*** Supplied passage Section Begins ***

Local Mode#
Important
This user guide shows how to use local mode with Ray Train V2 only. For information about migrating from Ray Train V1 to V2, see the Train V2 migration guide: ray-project/ray#49454
What is local mode?#
Local mode in Ray Train runs your training function without launching Ray Train worker actors. Instead of distributing your training code across multiple Ray actors, local mode executes your training function directly in the current process. This provides a simplified debugging environment where you can iterate quickly on your training logic.
Local mode supports two execution modes:
Single-process mode: Runs your training function in a single process, ideal for rapid iteration and debugging.
Multi-process mode with torchrun: Launches multiple processes for multi-GPU training, useful for debugging distributed training logic with familiar tools.
How to enable local mode#
You can enable local mode by setting num_workers=0 in your ScalingConfig:
from ray.train import ScalingConfig
from ray.train.torch import TorchTrainer
def train_func(config):
# Your training logic
pass
trainer = TorchTrainer(
train_loop_per_worker=train_func,
scaling_config=ScalingConfig(num_workers=0),
)
result = trainer.fit()
Local mode provides the same ray.train APIs you use in distributed training, so your
training code runs without any other modifications. This makes it simple to verify your
training logic locally before scaling to distributed training.
When to use local mode#
Use single-process local mode to:
Develop and iterate quickly: Test changes to your training function locally.
Write unit tests: Verify your training logic works correctly in a simplified environment.

*** Supplied passage Section Ends ***

_What you will do_
Decide whether each statement agrees with the guide to local mode in Ray Train. For each, answer yes or no and quote the deciding words of the guide.
(a) Local mode launches Ray Train worker actors to run the training function.
(b) Setting num_workers=0 in the ScalingConfig turns local mode on.
(c) The guide covers the use of local mode with both Ray Train V1 and Ray Train V2.

*** Data under study Section Begins ***

Relaxed structures from a DFT study of the reaction NH3(g) + H* → NH2* + H2(g) (exchange with a surface group; the molecule's H atom bonds to the surface group's H atom, and the rest of the molecule stays on the surface) at a surface Al atom on otherwise clean AlN(11-20)

They can include metastable forms and reference structures, such as a clean host or a free molecule. Learned potentials proposed many of the starting structures, and made any amorphous part.

A slab (Al40H21N41), relaxed in r2SCAN+rVV10 with the first 32 atoms held:
102
Lattice="10.7519 0 0 0 9.9456 0 0 0 22.5" pbc="T T F"
H 3.729 1.994 6
H 9.105 1.994 6
H 1.647 4.48 6
H 7.022 4.48 6
H 3.729 6.966 6
H 9.105 6.966 6
H 1.647 9.453 6
H 7.022 9.453 6
H 1.376 2.213 6.469
H 6.752 2.213 6.469
H 4 4.699 6.469
H 9.376 4.699 6.469
H 1.376 7.186 6.469
H 6.752 7.186 6.469
H 4 9.672 6.469
H 9.376 9.672 6.469
Al 0.896 0 7.3
Al 6.272 0 7.3
N 0.896 1.898 7.3
N 6.272 1.898 7.3
Al 4.48 2.486 7.3
Al 9.856 2.486 7.3
N 4.48 4.385 7.3
N 9.856 4.385 7.3
Al 0.896 4.973 7.3
Al 6.272 4.973 7.3
N 0.896 6.871 7.3
N 6.272 6.871 7.3
Al 4.48 7.459 7.3
Al 9.856 7.459 7.3
N 4.48 9.357 7.3
N 9.856 9.357 7.3
Al 3.558 0.022 8.841
Al 8.937 0.018 8.847
Al 1.813 2.509 8.844
Al 7.194 2.513 8.845
Al 3.562 4.995 8.846
Al 8.932 4.999 8.848
Al 7.194 7.477 8.847
N 3.597 1.912 8.86
N 8.974 1.909 8.861
N 1.78 4.398 8.865
N 7.146 4.401 8.875
N 3.595 6.881 8.864
N 8.978 6.885 8.869
Al 1.809 7.481 8.85
N 1.778 9.371 8.862
N 7.154 9.367 8.859
Al 0.879 0.015 10.391
Al 6.269 0.014 10.391
N 0.91 1.918 10.392
N 6.29 1.916 10.392
Al 4.5 2.498 10.379
Al 9.863 2.5 10.395
N 4.469 4.397 10.412
N 9.837 4.4 10.396
Al 0.876 4.995 10.389
Al 6.269 4.992 10.433
N 0.908 6.889 10.398
N 6.278 6.888 10.39
Al 4.49 7.481 10.388
Al 9.858 7.472 10.428
N 4.467 9.38 10.389
N 9.842 9.374 10.391
N 3.583 1.914 11.944
Al 3.561 5.01 11.944
N 7.171 9.348 11.949
Al 3.563 0.01 11.978
N 8.967 1.898 11.96
Al 1.797 2.498 11.988
Al 7.196 2.503 11.992
N 1.798 4.396 11.96
N 7.135 4.391 11.998
Al 8.928 4.98 11.995
N 3.576 6.885 11.964
N 8.96 6.874 11.98
Al 7.177 7.443 11.989
Al 1.775 7.477 12.011
N 1.791 9.371 11.953
Al 8.958 9.938 12
Al 0.733 0.108 13.312
Al 6.128 0.092 13.299
Al 4.646 2.517 13.296
Al 10.018 2.583 13.323
Al 0.717 5.108 13.289
Al 4.65 7.602 13.286
N 0.914 1.881 13.489
N 6.276 1.857 13.464
N 4.471 4.346 13.503
N 9.858 4.352 13.481
N 0.882 6.864 13.495
N 6.252 6.862 13.489
Al 9.921 7.537 13.5
N 4.472 9.366 13.478
N 9.86 9.352 13.487
Al 6.321 5.026 13.611
H 4.003 4.639 14.36
H 7.87 6.982 14.805
H 6.942 4.53 15
H 9.004 5.821 15.044
N 8.874 6.838 15.011
H 9.086 7.233 15.92

A slab (Al40H21N41), relaxed in r2SCAN+rVV10 with the first 32 atoms held:
102
Lattice="10.7519 0 0 0 9.9456 0 0 0 22.5" pbc="T T F"
H 3.729 1.994 6
H 9.105 1.994 6
H 1.647 4.48 6
H 7.022 4.48 6
H 3.729 6.966 6
H 9.105 6.966 6
H 1.647 9.453 6
H 7.022 9.453 6
H 1.376 2.213 6.469
H 6.752 2.213 6.469
H 4 4.699 6.469
H 9.376 4.699 6.469
H 1.376 7.186 6.469
H 6.752 7.186 6.469
H 4 9.672 6.469
H 9.376 9.672 6.469
Al 0.896 0 7.3
Al 6.272 0 7.3
N 0.896 1.898 7.3
N 6.272 1.898 7.3
Al 4.48 2.486 7.3
Al 9.856 2.486 7.3
N 4.48 4.385 7.3
N 9.856 4.385 7.3
Al 0.896 4.973 7.3
Al 6.272 4.973 7.3
N 0.896 6.871 7.3
N 6.272 6.871 7.3
Al 4.48 7.459 7.3
Al 9.856 7.459 7.3
N 4.48 9.357 7.3
N 9.856 9.357 7.3
Al 3.561 0.027 8.844
Al 8.932 0.022 8.842
Al 1.817 2.509 8.847
Al 7.189 2.514 8.849
Al 3.567 4.991 8.849
Al 8.929 4.993 8.846
Al 1.815 7.48 8.845
Al 7.19 7.477 8.845
N 3.6 1.915 8.869
N 8.973 1.91 8.862
N 1.781 4.397 8.866
N 7.147 4.401 8.874
N 3.597 6.881 8.863
N 8.974 6.882 8.861
N 1.779 9.37 8.862
N 7.152 9.367 8.858
Al 0.877 0.019 10.383
Al 6.265 0.02 10.388
N 0.905 1.919 10.398
N 6.291 1.916 10.392
Al 4.498 2.497 10.414
Al 9.856 2.504 10.397
N 4.473 4.398 10.408
N 9.839 4.402 10.393
Al 0.88 4.99 10.39
Al 6.272 4.988 10.439
N 0.906 6.889 10.394
N 6.282 6.886 10.384
Al 4.497 7.477 10.387
Al 9.859 7.472 10.396
N 4.465 9.377 10.394
N 9.838 9.374 10.391
N 7.162 9.343 11.94
Al 3.567 0.027 11.976
Al 8.928 0.004 11.986
N 3.587 1.923 11.969
N 8.963 1.899 11.968
Al 1.809 2.496 11.984
Al 7.165 2.505 12.014
N 1.805 4.397 11.967
N 7.143 4.394 12.001
Al 3.585 4.998 11.954
Al 8.924 4.964 11.995
N 3.576 6.881 11.956
N 8.958 6.865 11.961
Al 7.165 7.441 11.994
Al 1.8 7.476 11.988
N 1.785 9.371 11.951
Al 0.711 0.101 13.29
Al 6.124 0.087 13.298
Al 10.007 2.593 13.328
Al 0.72 5.106 13.285
Al 4.652 7.59 13.282
Al 9.993 7.564 13.323
N 6.252 1.846 13.457
N 0.908 1.871 13.511
Al 4.572 2.493 13.474
N 4.491 4.372 13.496
N 9.872 4.358 13.467
N 0.894 6.867 13.488
N 6.25 6.867 13.469
N 9.838 9.334 13.481
N 4.454 9.355 13.495
Al 6.336 5.04 13.634
H 4.029 4.696 14.347
H 2.515 1.927 14.796
H 3.727 0.793 14.908
N 3.525 1.803 14.989
H 6.922 4.504 15.019
H 3.754 2.119 15.925

A slab (Al40H19N41), relaxed in r2SCAN+rVV10 with the first 32 atoms held:
100
Lattice="10.7519 0 0 0 9.9456 0 0 0 22.5" pbc="T T F"
H 3.729 1.994 6
H 9.105 1.994 6
H 1.647 4.48 6
H 7.022 4.48 6
H 3.729 6.966 6
H 9.105 6.966 6
H 1.647 9.453 6
H 7.022 9.453 6
H 1.376 2.213 6.469
H 6.752 2.213 6.469
H 4 4.699 6.469
H 9.376 4.699 6.469
H 1.376 7.186 6.469
H 6.752 7.186 6.469
H 4 9.672 6.469
H 9.376 9.672 6.469
Al 0.896 0 7.3
Al 6.272 0 7.3
N 0.896 1.898 7.3
N 6.272 1.898 7.3
Al 4.48 2.486 7.3
Al 9.856 2.486 7.3
N 4.48 4.385 7.3
N 9.856 4.385 7.3
Al 0.896 4.973 7.3
Al 6.272 4.973 7.3
N 0.896 6.871 7.3
N 6.272 6.871 7.3
Al 4.48 7.459 7.3
Al 9.856 7.459 7.3
N 4.48 9.357 7.3
N 9.856 9.357 7.3
Al 3.56 0.017 8.847
Al 8.936 0.021 8.845
Al 1.816 2.508 8.845
Al 7.192 2.506 8.844
Al 3.561 5.001 8.846
Al 8.934 4.997 8.843
Al 7.186 7.483 8.848
N 3.598 1.91 8.861
N 8.975 1.911 8.862
N 1.779 4.398 8.869
N 7.152 4.395 8.863
N 3.603 6.886 8.874
N 8.97 6.884 8.861
Al 1.818 7.48 8.85
N 1.777 9.37 8.863
N 7.154 9.371 8.861
Al 0.887 0.014 10.397
Al 6.258 0.012 10.393
N 0.911 1.918 10.395
N 6.286 1.914 10.391
Al 4.492 2.492 10.39
Al 9.868 2.503 10.392
N 4.468 4.395 10.409
N 9.837 4.403 10.395
Al 0.879 4.993 10.397
Al 6.261 4.999 10.386
N 0.903 6.888 10.396
N 6.28 6.889 10.391
Al 4.484 7.48 10.439
Al 9.858 7.476 10.396
N 4.464 9.379 10.391
N 9.844 9.376 10.391
Al 3.548 5.021 11.944
N 7.172 9.368 11.949
Al 8.947 0.007 11.987
N 3.583 1.903 11.956
N 8.966 1.903 11.955
Al 1.801 2.488 11.995
Al 7.186 2.478 11.987
N 1.789 4.389 11.979
N 7.15 4.375 11.955
Al 8.936 4.983 11.989
N 3.585 6.885 11.987
N 8.936 6.878 11.956
Al 1.807 7.465 12.001
Al 7.142 7.477 12.005
N 1.788 9.364 11.964
Al 3.583 9.925 12.005
Al 0.74 0.106 13.325
Al 6.12 0.082 13.318
Al 4.636 2.488 13.33
Al 10.01 2.589 13.321
Al 0.712 5.091 13.321
Al 6.176 5.124 13.31
Al 9.981 7.579 13.312
N 0.898 1.878 13.491
N 6.293 1.867 13.487
N 4.5 4.319 13.503
N 9.836 4.356 13.482
N 0.856 6.856 13.476
N 6.242 6.873 13.485
N 9.849 9.348 13.485
N 4.485 9.362 13.489
Al 4.494 7.52 13.618
H 4.047 4.874 14.271
N 3.614 6.623 14.989
H 2.622 6.83 15.049
H 3.998 6.724 15.922
Relaxed point defects in Ga4GeSb2Te (I-42m)

Each is one defect in a periodic cell, named by the atoms that it adds and removes. Nearby atoms may have rearranged, and its site needn't be the most stable one. Unless it was free, the lattice is the bulk crystal's, which may come from another functional.

One Te vacancy (Ga24Ge6Sb12Te5, charge -2), loosely relaxed in r2SCAN+rVV10:
47
Lattice="3.0112 -9.0336 -6.0235 3.0112 9.0336 -6.0235 9.0336 -3.0112 6.0235" pbc="T T T"
Sb 6.201 -2.921 -8.804
Sb 8.848 -0.15 -8.789
Ga 4.181 1.873 -7.675
Ga 4.402 -4.409 -7.587
Te 6.046 -6.07 -6.062
Ge 3.059 -3.056 -6.051
Ga 6.997 -0.914 -6.145
Ge 8.801 -2.819 -6.04
Te 12.052 -0.026 -6.024
Ga 4.756 -1.63 -4.988
Ga 7.639 1.329 -4.922
Ga 4.491 -7.738 -4.51
Ga 13.843 -4.511 -4.514
Ga 7.707 -4.438 -4.543
Ga 10.41 -1.685 -4.537
Ga 4.369 4.425 -4.456
Sb 3.201 -0.114 -3.226
Sb 6.11 2.899 -3.181
Sb 9.091 -6.104 -3.061
Sb 6.003 -3.066 -3.074
Sb 3.067 -6.022 -3.045
Sb 12.117 -3.066 -3.047
Sb 9.048 0.016 -3.029
Sb 9.015 6.034 -3.011
Ga 7.381 -7.426 -1.557
Ga 1.499 -1.344 -1.556
Ga 4.666 1.369 -1.571
Ga 7.198 4.741 -1.555
Ga 10.702 -4.703 -1.491
Ga 7.366 -1.406 -1.531
Ga 10.608 1.431 -1.466
Ga 10.682 -10.709 -1.44
Ga 4.692 -4.664 -1.444
Te 9.035 -3.036 -0.059
Ge 6.079 -6.057 -0.002
Te 3.026 -3.022 0.006
Ge 0.082 -0.034 -0.012
Ge 5.979 -0.018 -0.033
Te 8.973 3.099 -0.013
Ge 11.998 0.085 0.066
Ga 10.677 -7.394 1.445
Ga 10.698 -1.467 1.448
Ga 7.447 1.31 1.407
Ga 7.395 -4.652 1.477
Ga 4.565 -1.308 1.553
Sb 9.056 -6.013 3.009
Sb 9.06 -0.085 2.975

One Te vacancy (Ga24Ge6Sb12Te5, charge -1, atomic moments summing to 0.5 μB), loosely relaxed in r2SCAN+rVV10:
47
Lattice="3.0112 -9.0336 -6.0235 3.0112 9.0336 -6.0235 9.0336 -3.0112 6.0235" pbc="T T T"
Sb 6.172 -2.894 -8.8
Sb 8.846 -0.116 -8.81
Ga 4.409 -4.405 -7.564
Ga 4.19 1.9 -7.646
Ga 7.118 -1.093 -6.531
Ge 3.078 -3.014 -6.067
Te 6.044 -6.055 -6.044
Ge 8.888 -2.892 -6.037
Ge 9.043 2.957 -6.05
Te 6.026 6.003 -6.03
Ge 2.963 3.1 -5.925
Ga 4.754 -1.59 -4.926
Ga 7.603 1.325 -4.88
Ga 4.458 -7.721 -4.526
Ga 13.816 -4.46 -4.505
Ga 7.724 -4.438 -4.531
Ga 10.426 -1.671 -4.545
Ga 4.398 4.44 -4.443
Sb 3.191 -0.102 -3.195
Sb 6.1 2.891 -3.152
Sb 3.047 -6.008 -3.062
Sb 6.035 -3.044 -3.073
Sb 9.092 -6.094 -3.035
Sb 12.107 -3.028 -3.02
Sb 9.018 -0.019 -3.03
Sb 9.019 6.023 -3.013
Ga 1.475 -1.362 -1.557
Ga 7.386 -7.421 -1.544
Ga 4.676 -4.657 -1.478
Ga 10.7 -4.668 -1.484
Ga 7.352 -1.404 -1.482
Ga 4.655 1.371 -1.536
Ga 10.61 1.412 -1.482
Ga 7.266 4.694 -1.537
Ga 10.686 -10.698 -1.448
Te 9.044 -9.043 -0.016
Te 9.019 -3.043 -0.034
Ge 0.072 -0.032 -0.023
Ge 5.96 -0.015 0.006
Te 8.994 3.077 0.006
Ga 10.69 -7.368 1.429
Ga 7.439 1.318 1.429
Ga 7.365 -4.676 1.478
Ga 10.692 -1.468 1.466
Ga 4.545 -1.346 1.559
Sb 9.043 -6.024 2.993
Sb 9.065 -0.068 2.983

One Te vacancy (Ga24Ge6Sb12Te5, charge -3, atomic moments summing to 0.6 μB), loosely relaxed in r2SCAN+rVV10:
47
Lattice="3.0112 -9.0336 -6.0235 3.0112 9.0336 -6.0235 9.0336 -3.0112 6.0235" pbc="T T T"
Sb 6.298 -2.877 -8.775
Sb 8.914 -0.24 -8.844
Ga 4.473 -4.363 -7.592
Ga 4.529 1.499 -7.459
Ge 8.885 -2.95 -6.284
Te 6.035 -6.083 -6.078
Ge 3.071 -3.057 -6.059
Ge 3.104 2.991 -6.055
Ge 3.064 8.986 -5.985
Ga 5.823 0.167 -5.857
Ga 4.568 -1.602 -4.758
Ga 7.617 1.455 -4.78
Ga 7.714 -4.398 -4.65
Ga 10.332 -1.746 -4.66
Ga 4.514 -7.764 -4.491
Ga 4.332 4.424 -4.475
Ga 13.801 -4.482 -4.448
Sb 3.039 -6.08 -3.054
Sb 9.079 -6.059 -3.076
Sb 6.026 -3.069 -3.086
Sb 12.076 -3 -3.07
Sb 3.069 -0.104 -3.088
Sb 9.063 -0.017 -3.089
Sb 6.078 2.936 -3.14
Ga 7.375 -7.465 -1.595
Ga 7.372 4.627 -1.582
Ga 10.714 -10.716 -1.457
Ga 4.7 -4.714 -1.504
Ga 10.755 -4.698 -1.543
Ga 1.424 -1.411 -1.468
Ga 7.419 -1.422 -1.547
Ga 4.679 1.34 -1.548
Ga 10.698 1.308 -1.49
Te 9.094 -3.043 -0.062
Ge 6.047 -0.04 -0.052
Te 9.045 -9.07 -0.035
Ge 6.081 -6.085 -0.025
Te 3.062 -3.045 0.005
Te 9.07 3.015 -0.042
Ga 10.725 -7.446 1.416
Ga 7.453 -4.689 1.423
Ga 10.745 -1.403 1.442
Ga 7.452 1.337 1.41
Ga 4.628 -1.299 1.517
Sb 9.08 -6.073 2.988
Sb 6.073 -3.026 2.953
Sb 9.083 -0.039 2.982

One Sb vacancy (Ga24Ge6Sb11Te6, charge +3), relaxed in r2SCAN+rVV10:
47
Lattice="3.0112 -9.0336 -6.0235 3.0112 9.0336 -6.0235 9.0336 -3.0112 6.0235" pbc="T T T"
Sb 6.044 -3.026 -9.034
Sb 9.028 0.015 -8.974
Ga 4.405 -4.434 -7.544
Ga 7.641 -1.658 -7.484
Ga 4.113 1.381 -7.21
Ge 3.108 -2.986 -6.095
Te 6.045 -6.011 -6.043
Ge 9.038 -3.008 -6.032
Te 6.03 -0.021 -5.997
Ge 9.057 2.926 -5.956
Ge 2.995 3.108 -5.989
Te 5.993 6.059 -6
Ga 4.632 -7.938 -4.853
Ga 13.705 -4.449 -4.553
Ga 10.377 -1.619 -4.554
Ga 7.691 -4.395 -4.548
Ga 4.35 -1.634 -4.51
Ga 7.628 1.616 -4.491
Ga 4.429 4.386 -4.509
Sb 6.024 -3.02 -3.052
Sb 12.06 -3.017 -3.092
Sb 9.069 -6.027 -3.043
Sb 3.022 0.027 -3.017
Sb 9.006 -0.031 -3.005
Sb 6.039 3.021 -2.994
Sb 12.036 2.997 -2.952
Sb 9.018 6.028 -3.01
Ga 10.669 -10.632 -1.54
Ga 7.422 -7.337 -1.505
Ga 10.663 -4.631 -1.49
Ga 1.399 -1.344 -1.503
Ga 4.679 1.369 -1.478
Ga 10.601 1.354 -1.471
Ga 7.403 4.653 -1.457
Ga 7.388 -1.399 -1.438
Ga 4.905 -4.393 -1.165
Ge 11.947 5.994 -0.063
Te 9.003 -9.041 -0.042
Te 9.042 -3.026 -0.001
Ge 6.022 -0.002 0
Te 9.034 3.018 -0.013
Ga 10.418 -7.123 1.167
Ga 7.414 1.372 1.44
Ga 7.405 -4.63 1.493
Ga 10.673 -1.389 1.46
Ga 4.654 -1.345 1.494
Sb 9.045 0.006 2.965

One Sb vacancy (Ga24Ge6Sb11Te6, charge -3), loosely relaxed in r2SCAN+rVV10:
47
Lattice="3.0112 -9.0336 -6.0235 3.0112 9.0336 -6.0235 9.0336 -3.0112 6.0235" pbc="T T T"
Sb 6.05 -2.994 -9.069
Ga 4.936 1.802 -7.767
Ga 4.471 -4.378 -7.476
Ga 7.729 -1.608 -7.516
Ge 3.239 2.948 -6.204
Te 5.967 -6.052 -5.963
Ge 9.064 -3.045 -6.034
Te 6.073 -0.04 -5.992
Ge 3.07 -3.077 -5.945
Ge 14.964 -2.899 -5.924
Ga 7.64 -4.412 -4.575
Ga 13.6 -4.407 -4.562
Ga 10.471 -1.683 -4.561
Ga 7.721 1.637 -4.592
Ga 4.4 4.425 -4.616
Ga 4.481 -1.679 -4.515
Ga 2.397 -4.733 -4.16
Ga 3.351 -7.283 -3.99
Sb 5.741 -8.793 -3.081
Sb 6.032 3.016 -3.062
Sb 9.054 -6.043 -3.001
Sb 3.049 -0.018 -2.994
Sb 9.052 -0.035 -3.023
Sb 5.974 -3.16 -2.936
Sb 12.113 -2.976 -2.92
Ga 4.058 -4.928 -1.807
Ga 10.791 1.335 -1.551
Ga 10.594 -10.646 -1.468
Ga 7.332 -7.412 -1.466
Ga 7.347 -1.41 -1.493
Ga 7.424 4.63 -1.505
Ga 10.715 -4.693 -1.418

*** Data under study Section Ends ***

_Answer space_
(a) No: "runs your training function without launching Ray Train worker actors"
(b) Yes: "You can enable local mode by setting num_workers=0 in your ScalingConfig"
(c) No: "This user guide shows how to use local mode with Ray Train V2 only."